Malcolm Smith was a very unlikely candidate to receive Super Bowl MVP honors after being taken in the seventh round of the 2011 NFL draft. However, the three-year veteran made his presence known on a stout Seattle defense by filling in at the outside linebacker position throughout the course of the 2013-14 regular season.
Smith was originally seen as a special teams player but quickly earned time in the starting lineup due to his speed and agility.
Linebacker Bruce Irvin was suspended for the first four games of the regular season due to violating the league's performance-enhancing substance policy. Smith filled in and played admirably in his absence.
Soon after, the Seahawks lost middle linebacker Bobby Wagner, causing K.J Wright to slide into his position. That left Smith to start in Wright's place. During that span, Smith recorded his season-high tackles total against the Arizona Cardinals with nine.
Later in the season, Wright broke a bone in his right foot and was forced to miss time. He did not return to the lineup until the NFC Championship Game against the San Francisco 49ers. Again, Smith filled in. This time, he began a hot streak that he would not relinquish.
Over the final two games of the season, Smith recorded two interceptions, returning one for a touchdown against the St. Louis Rams in Week 17. Perhaps, the writing was already on the wall.
During the divisional round of the playoffs against the New Orleans Saints, Smith was everywhere on the field, recording nine tackles. One game later, he recorded yet another interception against the 49ers.
At this point, it was clear why head coach Pete Carroll continued to play the linebacker: Smith's vision and speed allowed him to constantly find himself in the right place at the right time.
Then, Smith and the Seahawks journeyed to New Jersey for Super Bowl XLVIII.
In the second quarter of the game, Denver Broncos quarterback Peyton Manning was hit as he attempted to throw a pass to running back Knowshon Moreno. Smith was back in coverage as the ball fluttered through the air. Reacting quickly, Smith jumped in front of Moreno, snatched the ball from the air and returned it 69 yards for a touchdown.
This was the play of the game:
Aside from his interception, Smith also recorded 10 total tackles and a fumble recovery on his way to MVP honors.
After looking over his emergence during the regular season and his continued dominance throughout the playoffs, one thing becomes apparent: Smith's play this past season was no fluke.

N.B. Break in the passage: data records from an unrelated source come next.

We ran SCAN+rVV10 on Ba2RhPd in No. 160 (+2.25% strain applied along the [1-100] axis) and found that its mean density of states in a window of roughly ±0.2 eV centred on E_F is 0.541 states/eV per atom, its Fermi velocity averaged over the Fermi surface is 3.096 10⁵ m/s, its strain-induced change in total energy is 2.207 meV per atom and its axial stress under uniaxial loading (tensile positive) is 1.066 GPa.
We ran WC on Ti3CuAl2 in No. 156 and found that its mean density of states in a window of roughly ±0.2 eV centred on E_F is 0.978 states/eV per atom.
When ordered MoGe0.25Sn0.75 in No. 215 is calculated with TM, the mean density of states in a window of roughly ±0.2 eV centred on E_F is 0.641 states/eV per atom, the spin polarization near E_F is 23.77 % and the maximum local spin moment is 1.866 μ_B.
We ran optB88-vdW on TiNbP2 in No. 164 (constrained to the TiWP2 lattice) and found that its mean density of states in a window of roughly ±0.2 eV centred on E_F is 0.722 states/eV per atom and its Fermi velocity averaged over the Fermi surface is 3.010 10⁵ m/s.
When FeSi in Pm-3m (+1% biaxial strain in the (001) plane) is calculated with TPSS, the mean density of states in a window of roughly ±0.2 eV centred on E_F is 0.318 states/eV per atom.
When B1 ScSe (biaxial ε_∥ = +1.5%, (110) plane) is calculated with optB88-vdW, the mean density of states in a window of roughly ±0.2 eV centred on E_F is 0.671 states/eV per atom, the Fermi velocity averaged over the Fermi surface is 5.967 10⁵ m/s, the strain-induced change in total energy is 3.998 meV per atom and the average of the two in-plane principal stresses (tension taken as positive) is 2.101 GPa.
When Ti2SiN in No. 166 is calculated with LAK, the mean density of states in a window of roughly ±0.2 eV centred on E_F is 0.670 states/eV per atom and the Fermi velocity averaged over the Fermi surface is 4.105 10⁵ m/s.
When Ti8CN in No. 225 is calculated with r2SCAN, the mean density of states in a window of roughly ±0.2 eV centred on E_F is 1.223 states/eV per atom.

Playing on the league's top-ranked defense featuring players like Wagner, Richard Sherman, Cliff Avril and Kam Chancellor makes it tough to be recognized—especially for a seventh-round draft pick. However, Smith was able to do just that.
After becoming only the third linebacker in Super Bowl history to be named MVP, Smith remained humble and elected to praise his teammates, according to an interview with Jim Corbett of USA Today:
It's unbelievable. I'm in shock. We expected a great fight from them. We kind of just dominated the game. To be in the Super Bowl and dominate the game says a lot about our group. We spend a lot of time together.
We kind of have a chip on our shoulder, a lot of guys got overlooked, a bunch of misfits, a bunch of guys who it was said wouldn't be anything. Obviously, Peyton is a great quarterback who gets the ball out fast. But we play with a speed they haven't seen before.
Smith was then asked how he would handle the added attention. He said, "I'll definitely be able to handle the attention, not much will change. I've been to Disneyland. But I've never been to Disney World. It'll be fun."
The way he played during the season and through the Super Bowl has certainly warranted an immense amount of attention for Smith. Expect his stellar play to continue into the 2014 season and beyond. We could easily speculate that Smith has only just begun to show his capability as an elite NFL linebacker.